Let $\left\{E_{x}\right\}_{x=1}^{|A|}$ is a rank 1 matrix in $\operatorname{Herm}(A)$ which $\sum_{x=1}^{|A|} E_{x}=I^A$. $A$ is our Hilbert space and $I^A$ is the identity matrix.Then I want to show that $E_{x}=p_x|y\rangle\langle y|$ which $\left\{|y\rangle\right\}_{x=1}^{|A|}$ are the basis of Hilbert space $A$ and $p_x$ is a number.
$\textbf {Note}:$
All of them are in the Dirac notation. It means that $|y\rangle$ is a column vector and $\langle y|$ is hermitian conjugate of $|y\rangle$.
$\textbf {Attempt}:$
I know $E_x$ is rank-$1$, so it has a form like $|\psi_x\rangle\langle \psi_x|$. We assumed that $\sum_{x=1}^{|A|} E_{x}=I^A$, So $\sum_{x=1}^{|A|} |\psi_x\rangle\langle \psi_x|=I^A$. Then I wrote $|\psi_x\rangle=\sum_{y=1}^{|A|} a_{x,y} |y\rangle$, So $\sum_{x=1}^{|A|}|\psi_x\rangle\langle \psi_x|= \sum_{x=1}^{|A|} \sum_{y=1}^{|A|} \sum_{z=1}^{|A|} a_{x,y}a_{x,z}^* |y\rangle\langle z|=I^A$. On the other hand we know that $\sum_{y=1}^{|A|} |y\rangle\langle y|=I^A$. But now I have no idea to conect them with each other to conclude that $E_{x}=p_x|y\rangle\langle y|$. Could you please help me ?

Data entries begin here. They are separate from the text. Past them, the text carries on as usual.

Q: What does HSE06 give for a sheet of WMoO6 (Pm) (2 layers)?
A: The calculated electronic band gap is 1.9 eV.

Q: What does HSE06 give for the (11-20) face of rhombohedral Cd2In2O5 (R3m, #160) (3.5 Å film)?
A: The calculated electronic band gap is 2.2 eV.

Q: What does r2SCAN+rVV10 give for an isolated sheet of rhombohedral Lu2PbCl2 (R-3m, #166) (3 layers)?
A: The calculated electronic band gap is 0.0 eV.

Q: What does HSE06 give for orthorhombic NbCuSn (Pnma, #62)?
A: The calculated electronic band gap is 0.0 eV.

NaIn5Te8 in I-4m2 | DFT-HSE06 | theoretical E_g (direct): 0.83 eV
KNaAu2O4 in C2/m | DFT-HSE06 | theoretical E_g (direct): 3.40 eV
Lu₂W₃O₁₂ in Pm, monoclinic | DFT-HSE06 | theoretical E_g (direct): 5.96 eV
Hg₂Zn₃Se₅ in P2₁, monoclinic | DFT-HSE06 | theoretical E_g (direct): 1.32 eV
LiGa₃SnP₄ in R3m, rhombohedral | DFT-HSE06 | theoretical E_g (direct): 2.55 eV
Be₃SiAs₂Te₂ in P4̄m2, tetragonal | DFT-HSE06 | theoretical E_g (direct): 1.49 eV
NaBiTi₂O₆ in R3, rhombohedral | r²SCANh | theoretical E_g (direct): 4.05 eV | theoretical E_g^SOC: 3.69 eV | calculated density: 6.04 g/cm^3 | energy relative to competing phases: 13 meV/atom [measured: Bi0.5Na0.5TiO3 (rhombohedral perovskite, R3c): band gap 3.3 eV; Na0.5Bi0.5TiO3 (alloy, R3c): optical gap 3.03 eV (ceramic, UV-visible); Na0.5Bi0.5TiO3 (alloy, rhombohedral perovskite, R3c): density 6.01 g/cm³ (ceramic, X-ray density, powder XRD Rietveld)]
Tl₂Hg₄AlCl₉ in P1, triclinic | HSEsol | theoretical E_g (direct): 4.24 eV | theoretical E_g^SOC: 3.92 eV | calculated density: 5.17 g/cm^3 | energy relative to competing phases: 33 meV/atom
SiOSe in I212121 | r²SCAN+rVV10 | theoretical E_g (direct): 3.26 eV
AgSi2As3 in Cmc21 | HSEsol | theoretical E_g (direct): 1.61 eV | theoretical E_g^SOC: 1.25 eV | calculated density: 4.96 g/cm^3 | energy relative to competing phases: 51 meV/atom
BaKrF₈ in P422, tetragonal | DFT-HSE06 | theoretical E_g (direct): 3.10 eV | theoretical E_g^SOC: 2.94 eV
K₂NiF₆ in R3̄m, rhombohedral | DFT-HSE06 | theoretical E_g (direct): 4.33 eV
Computed values

PET-OMat-S (machine-learned potential) run on ordered NbPtGe0.5Si0.5 [Pmc2_1] finished: bulk modulus = 204 GPa
DFT (r2SCAN) run on Ni3MnHf2 [R-3m], ↑↑↓↓ spin order (remark: doubtful) finished: energy relative to the parallel start = 139.5 meV per Mn atom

First-principles data

Q: What does HSE06 give for the (110) facet of Heusler Fe₂VAl (terminated by Fe₂VAl over Fe₂VAl, from the bulk band edges)?
A: The electron affinity χ is 4.2 eV.

Task: estimate the r2SCAN result for the (101̄) facet of M'-LuTaO₄ in No. 13 (terminated by O over LuTaO₂, from the bulk band edges).
Answer: electron affinity χ 2.8 eV

Task: estimate the HSE06 result for the (001) facet of tetragonal Ga₂GeS in No. 122 (terminated by a half-occupied layer of Ga over GeS, from the bulk band edges).
Answer: electron affinity χ 3.5 eV

Q: What does HSE06 give for the (110) facet of tetragonal ScIn(PO₄)₂ in No. 119 (terminated by 2 O over InP, from the bulk band edges)?
A: The electron affinity χ is 3.3 eV.

Task: estimate the r2SCAN result for the (110) facet of orthorhombic Li₄GeO₄ in No. 63 (terminated by Li over 2 Li, from the bulk band edges).
Answer: electron affinity χ 0.4 eV

Q: What does r2SCAN give for the (110) facet of half-Heusler TiNiSn in No. 216 (terminated by TiNiSn over TiNiSn, from the bulk band edges)?
A: The electron affinity χ is 4.1 eV.

Task: estimate the r2SCAN result for the (111̄) facet of monoclinic Zn₂Si₂As₃P in No. 5 (terminated by ZnSiAsP over SiAs, from the bulk band edges).
Answer: electron affinity χ 3.9 eV

Task: estimate the HSE06 result for the (101̄1) facet of hexagonal Sr₆GaN₅ in No. 193 (terminated by Sr over N, Sr and SrN, from the bulk band edges).
Answer: electron affinity χ 1.6 eV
According to DFT-r2SCAN, TiTa2Al9 [Fmmm] has a N(E) within ~0.4 eV of EF of 0.248 states/eV per atom.
At the DFT (LDA) level, AlTaZrC [P6_3mc, No. 186] shows a N(E) within ~0.4 eV of EF of 0.320 states/eV per atom.
According to LAK, TaZrSi4 [C2/m, No. 12] has a N(E) within ~0.4 eV of EF of 0.359 states/eV per atom.
According to rev-vdW-DF2, W3NbS8 [Cm, No. 8] (-3% uniaxial strain along [010]) has a N(E) within ~0.4 eV of EF of 0.331 states/eV per atom, a strain-induced change in total energy of 11.86 meV per atom and a stress along the uniaxial loading direction (positive for tension) of -7.079 GPa.
At the DFT (LDA) level, Zr3CN2 [C2/m] (C2/m order with 50% unlike pairs) shows a N(E) within ~0.4 eV of EF of 0.295 states/eV per atom.
According to DFT-PBE, Ta4Nb3C7 [R-3m] has a N(E) within ~0.4 eV of EF of 0.338 states/eV per atom.
At the SCAN level, ordered Ta0.5Nb0.5W [C2/m, No. 12] (C2/m order with 44% unlike pairs) shows a N(E) within ~0.4 eV of EF of 0.652 states/eV per atom.
According to DFT (LDA), ordered TlTe0.125S0.375Se0.5 [P3m1, No. 156] (on the lattice of In8TeS3Se4) has a N(E) within ~0.4 eV of EF of 0.115 states/eV per atom.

First off, you mean $E_x=p_x|x\rangle\langle x|$, not $p_x|y\rangle\langle y|$. Second off, you're misinterpreting the problem.

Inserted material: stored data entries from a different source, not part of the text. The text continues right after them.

compound  space group  theory  result
Na2ScIO6  R-3  a symmetry test for piezoelectricity  abs(d33) 0.0 pC/N; largest squared coupling factor of the longitudinal thickness mode 0.0 %; maximum longitudinal piezoelectric strain coefficient 0.0 pC/N; highest longitudinal piezoelectric stress constant 0.00 C m⁻²; largest transverse piezoelectric stress coefficient e31,f of a film clamped in plane 0.00 C m⁻²; g33,max 0 mV m/N
LiF  R3m  r2SCAN, for one domain at 0 K  abs(d33) 24.8 pC/N
BaGaO(BO3)  P3  r2SCAN, for one domain at 0 K  abs(d33) 50.8 pC/N
Sr2WO5  Pna2_1  r2SCAN, for one domain at 0 K  abs(d33) 21.8 pC/N
Er3AuGeS7  P63  PBEsol, for one domain at 0 K  abs(d33) 22.9 pC/N
Li5BaF7  P31c  r2SCAN, for one domain at 0 K  abs(d33) 14.6 pC/N
NaLiTa2O4  R3m  r2SCAN, for one domain at 0 K  abs(d33) 0.3 pC/N
In2AlF9  P321  r2SCAN, for one domain at 0 K  abs(d33) 0.0 pC/N
MoO2F2  Cc  r2SCAN, for one domain at 0 K  abs(d33) 24.0 pC/N
Na2GaAlSi2O8  P-4  r2SCAN, for one domain at 0 K  abs(d33) 0.0 pC/N
CaCO3  R32  PBEsol, for one domain at 0 K  abs(d33) 0.0 pC/N
benitoite-type BaTiSi3O9  -  r2SCAN, for one domain at 0 K  abs(d33) 0.0 pC/N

{"formula": "NaRbSe", "sg": "F-43m, #216", "xc": "r2SCAN meta-GGA", "crystal density [g/cm3]": 2.890, "average nearest-neighbour interatomic distance [angstrom]": 3.270, "lattice constant a [angstrom]": 7.552, "average nearest-neighbor distance at the 4-coordinate Na site [angstrom]": 3.270}
{"formula": "CdHg2", "sg": "P6/mmm, #191", "xc": "rVV10", "mean atomic volume [Å^3/atom]": 25.8}
{"formula": "K2NbO6Ta", "sg": "P4/mmm, #123", "case": "at 15 GPa", "xc": "DFT (PBE)", "volumetric strain [%]": -6.787}
{"formula": "Al4TeSeS2", "case": "sheet", "xc": "HSE06@PBE", "calculated minimum vertical band gap [eV]": 2.300}
{"formula": "BaO6PbSnTi", "sg": "I-4, #82", "xc": "MACE-MPA-0+D3(BJ) (machine-learned potential)", "remark": "without LO-TO splitting", "highest optical phonon frequency at Γ [1/cm]": 722}
{"formula": "CdO3Si", "sg": "Pmn2_1, #31", "xc": "SevenNet-l3i5 (machine-learned potential)", "mean atomic volume [Å^3/atom]": 16.7, "experiment": "CdO3Si (P21/c): volume 12.62 Å³/atom (293 K, diffraction)"}
{"formula": "FeMnNi", "sg": "I4mm, #107", "case": "uniaxial strain ∥ [001]: +0.75%", "xc": "PET-OMat-S (machine-learned potential)", "remark": "not the ground state", "total energy per atom referenced to zero strain [meV/atom]": 0.214, "σ (uniaxial, tension positive) [GPa]": 0.931}
{"formula": "ordered SnS0.5Se0.5", "sg": "R-3m, #166", "xc": "PET-OMat-S (machine-learned potential)", "mean atomic volume [Å^3/atom]": 26.4}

First-principles data

GeZrO4 (P-4m2) by GGA-PBE => cell volume per atom 11.0 Å³ per atom; vs expt.: GeZrO4 (I41/a): volume 10.41 Å³/atom (diffraction)
Zn2STe (P3m1) by LDA => cell volume per atom 23.2 Å³ per atom
Al4TeSe2S (P3m1) by PBE+D3(BJ) => cell volume per atom 25.2 Å³ per atom
SiSn (I-4m2) by GGA-PBE => cell volume per atom 21.8 Å³ per atom
Rb2MgZnH6 (Fm-3m) by GGA-PBEsol => cell volume per atom 12.6 Å³ per atom
elpasolite Cs2NaInF6 by MACE-MPA-0 (machine-learned potential) => cell volume per atom 18.6 Å³ per atom; vs expt.: volume 17.65 Å³/atom (diffraction)
intermetallic FePtPdNi (Pmmm), +1.5% isotropic strain within the (010) plane by GGA-PBEsol => cell volume per atom 13.2 Å³ per atom
magnesium zinc antimonide (Mg4ZnSb) (R-3m) by PET-OMAD-S (machine-learned potential) => cell volume per atom 23.7 Å³ per atom
CaMgAsI (Pmm2) by WC => cell volume per atom 35.7 Å³ per atom
hafnium telluride (HfTe) (P-6m2) by r²SCAN => cell volume per atom 23.3 Å³ per atom
lead mercury sulfide (PbHgS2) (P-6m2) by r²SCAN+rVV10 => cell volume per atom 32.1 Å³ per atom
CdZn3S2Te2 (P-4m2) by MACE-MPA-0 (machine-learned potential) => cell volume per atom 26.2 Å³ per atom
PbSnHf2O6 (P4/mmm) by LDA => cell volume per atom 13.5 Å³ per atom
Ga3P2As (Cc), -1% isotropic strain within the (001) plane by GFN1-xTB (tight binding) => cell volume per atom 22.6 Å³ per atom
intermetallic Lu6V6Cu16Al (I4/mmm) by GGA-PBE => cell volume per atom 15.8 Å³ per atom
GeSi2 (P3m1) by GFN1-xTB (tight binding) => cell volume per atom 22.7 Å³ per atom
Ba4GeP (I41/amd, no. 141) by r2SCAN → 5d-projected local density of states at the Fermi level per eV per barium atom 0.27, 4s-projected local density of states at the Fermi level per eV per germanium atom 0.019, 4p-projected local density of states at the Fermi level per eV per germanium atom 0.13, 3p-projected local density of states at the Fermi level per eV per phosphorus atom 0.038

{"formula": "In3GaS4", "case": "free-standing 2D crystal, +0.5% biaxial strain in its plane", "xc": "PBEsol", "remark": "doubtful", "shortest distance from Ga to its first shell of neighbours [Å]": 2.356}
{"formula": "chalcopyrite CuBS2", "case": "-1.2% biaxial strain in the (001) plane", "xc": "PBEsol", "lattice constant a [Å]": 4.887, "lattice constant c [Å]": 9.128, "density [g/cm³]": 4.220, "mean distance to the nearest neighbour [Å]": 2.007, "shortest distance from S to its first shell of neighbours [Å]": 1.934, "longest distance from S to its first shell of neighbours [Å]": 1.934, "experiment": "unstrained CuBS2 (I-42d): a = 5.044, c = 8.947 Å (powder X-ray diffraction)"}
{"formula": "3R-moly disulfide", "case": "+2.25% biaxial strain in the (0001) plane, other dimensions held", "xc": "GFN1-xTB (tight binding)", "remark": "doubtful: it relaxed to a cell whose proportions differ from the given one's by over 8%", "lowest optical phonon at the zone centre (negative if imaginary) [cm⁻¹]": 228.8}
{"formula": "AgPbAs", "sg": "P42/mmc, tetragonal", "xc": "SevenNet-l3i5 (machine-learned potential)", "remark": "without LO-TO splitting", "highest zone-center phonon frequency [cm⁻¹]": 238}
{"formula": "LuAlTa2O8", "sg": "P2, monoclinic", "xc": "PBEsol", "volume [Å³ per atom]": 11.2}
{"formula": "Na2Bi2S3Te", "sg": "Cm", "case": "+1.6% uniaxial strain along [100]", "xc": "PBE0@PBE", "theoretical band gap [eV]": 2.38}
{"formula": "Ti3W4", "sg": "Fmmm, orthorhombic", "case": "+1.6% uniaxial strain along [001], other dimensions held", "xc": "PBEsol", "density of states within about 0.2 eV of the Fermi level [states/eV per atom]": 1.221}
{"formula": "α-molybdenum(IV) telluride", "case": "+2.4% uniaxial strain along [1-100]", "xc": "rVV10", "remark": "doubtful", "mean electron effective mass [electron masses]": 0.58}
{"formula": "tetragonal barium dioxide", "case": "+1.8% shear strain between [001] and [100]", "xc": "PBE", "hole mass (harmonic mean over directions) [m_e]": 2.912, "energy relative to the unstrained cell [meV/atom]": 0.462, "shear stress [GPa]": 0.521}
{"formula": "chalcopyrite CuInS2", "sg": "I-42d", "case": "-2% biaxial strain in the (001) plane", "xc": "PBE", "theoretical band gap [eV]": 0.00, "experiment": "unstrained CuInS2 (I-42d): band gap = 1.55 eV (bulk)"}
{"formula": "MgAg", "sg": "R-3m, rhombohedral", "case": "-1.5% biaxial strain in the (0001) plane", "xc": "r²SCAN+D4", "theoretical band gap [eV]": 0.00, "experiment": "unstrained MgAg (Pm-3m): band gap = 0 eV (metallic, no gap)"}
{"formula": "LiCaBi", "sg": "F-43m", "xc": "revPBE", "volume [Å³ per atom]": 32.8}
{"formula": "Hf2ZrTiO8", "sg": "Pmm2, orthorhombic", "case": "+3% uniaxial strain along [100], other dimensions held", "xc": "PBE", "remark": "doubtful", "energy relative to the unstrained cell [meV/atom]": 11.14}
{"formula": "β-cristobalite SiO2", "sg": "I-42d", "case": "+0.5% biaxial strain in the (001) plane", "xc": "PBE+D4", "volume [Å³ per atom]": 14.4, "experiment": "unstrained SiO2 (P3221): volume = 12.54 Å³/atom (diffraction)"}
{"formula": "OsGe", "sg": "P213, cubic", "case": "on the lattice of OsSi", "xc": "r²SCAN", "remark": "without LO-TO splitting", "highest zone-center phonon frequency [cm⁻¹]": 339}
{"formula": "Tl3PBr6", "sg": "Fm-3m, cubic", "xc": "PBE", "volume [Å³ per atom]": 36.1}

If the basis $\{|x\rangle\}$ is already given, you can't say $E_x=p_x|x\rangle\langle x|$, because that's certainly not true! Rather we need to say there exists a basis $\{|x\rangle\}$ for which the formulas for $E_x$ are true. Plus we can go further and show it is an orthogonal basis, or even an orthonormal basis (so the $p_x$s are $1$).

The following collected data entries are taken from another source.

diamond-cubic Ge [Fd$\bar{3}$m, no. 227], vacancy neighboring a H interstitial defect, defect charge -3, lattice constants taken from experiment by r²SCAN (remark: such values missed their lab check; one k-point can split like atoms by about 0.3 eV) => Ge 2p binding energy shift relative to defect-free bulk in the initial-state approximation (single atom 2.1 Å from the defect centre) -0.88 eV, Ge 2p binding energy shift relative to defect-free bulk in the initial-state approximation (single atom 2.2 Å from the defect centre) -1.05 eV, initial-state Ge 2p BE shift vs. the perfect crystal (avg. of 2 atoms, 2.3 Å from defect center) -1.16 eV, initial-state Ge 2p BE shift vs. the perfect crystal (avg. of 3 atoms, 3.6 Å from defect center) -0.53 eV, initial-state Ge 2p BE shift vs. the perfect crystal (avg. of 6 atoms, 3.9 Å from defect center) -0.72 eV, Ge 2p binding energy shift relative to defect-free bulk in the initial-state approximation (single atom 4.3 Å from the defect centre) -0.74 eV
zinc blende Si$_{0.5}$Ge$_{0.5}$ [F$\bar{4}$3m, no. 216], B substitutional on Si neighboring an O interstitial defect, -1 charge state in the ordered alloy by r²SCAN (remark: such values missed their lab check; one k-point can split like atoms by about 0.3 eV) => Ge 2p binding energy shift relative to defect-free bulk in the initial-state approximation (single atom 3.4 Å from the defect centre) -0.31 eV, initial-state Ge 2p BE shift vs. the perfect crystal (avg. of 2 atoms, 3.7 Å from defect center) -0.44 eV, initial-state Ge 2p BE shift vs. the perfect crystal (avg. of 2 atoms, 4.5 Å from defect center) -0.35 eV, Ge 2p binding energy shift relative to defect-free bulk in the initial-state approximation (single atom 4.6 Å from the defect centre) -0.46 eV, Ge 2p binding energy shift relative to defect-free bulk in the initial-state approximation (single atom 4.7 Å from the defect centre) -0.10 eV, Si 2p binding energy shift relative to defect-free bulk in the initial-state approximation (single atom 5.0 Å from the defect centre) -0.26 eV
Simulation summary

When TiIrSi [Pnma] is calculated with DFT-r2SCAN, the centroid of the Ti-projected phonon DOS is 205 cm^-1, the centroid of the Ir-projected phonon DOS is 133 cm^-1 and the centroid of the Si-projected phonon DOS is 363 cm^-1.
When BiAlO₃ (bismuth aluminum oxide) [R3̄] is calculated with r2SCAN+rVV10, the centroid of the Bi-projected phonon DOS is 122 cm^-1, the centroid of the Al-projected phonon DOS is 424 cm^-1 and the centroid of the O-projected phonon DOS is 473 cm^-1.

Computed values

SnSi2CGe2 in Imm2, ε_[010] = +2.4%, uniaxial | PET-OMAD-S (machine-learned potential) | volume per atom 19.2 Å^3/atom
First-principles data

Hg3ZnS4 (space group P-43m) was studied in MACE-MPA-0 (machine-learned potential), where its energy relative to the composition-weighted average of ZnS and HgS in their F-43m forms equals 13.21 meV atom⁻¹.
HgZn3S4 (space group P-43m) was studied in Stillinger-Weber (force field), where its energy relative to the composition-weighted average of ZnS and HgS in their F-43m forms equals 9.134 meV atom⁻¹.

Here is a version of the proposition that ought to have been given:
First off, we already know each $E_x$ may be written as $|\psi_x\rangle\langle\psi_x|$ for some vectors $|\psi_x\rangle$, or by factoring out the square magnitude $p_x$ of $|\psi\rangle$ we could write these as $E_x=p_x|x\rangle\langle x|$ for some unit vectors $|x\rangle$. Now we want to show $\{|x\rangle\}$ is an orthonormal basis and the $p_x$s are $1$.
To see that it's a basis, note that the image of $I=\sum_x p_x|x\rangle\langle x|$ is the whole space and it is also contained in the span of $\{|x\rangle\}$, so this is a spanning set, and since it's the same number of elements as the Hilbert space's dimension (which is finite) this must be a basis.
Second, if we apply $I$ to a specific $|y\rangle$ from the basis we get
$$ |y\rangle=\sum_x p_x|x\rangle \langle x|y\rangle $$
Equating coefficients gives $1=p_y$ and $\langle x,y\rangle=0$ for $x\ne y$. Since $y$ is arbitrary, that means all $p_y$s are $1$, and the unit vectors $\{|x\rangle\}$ are orthogonal so it's an orthonormal basis.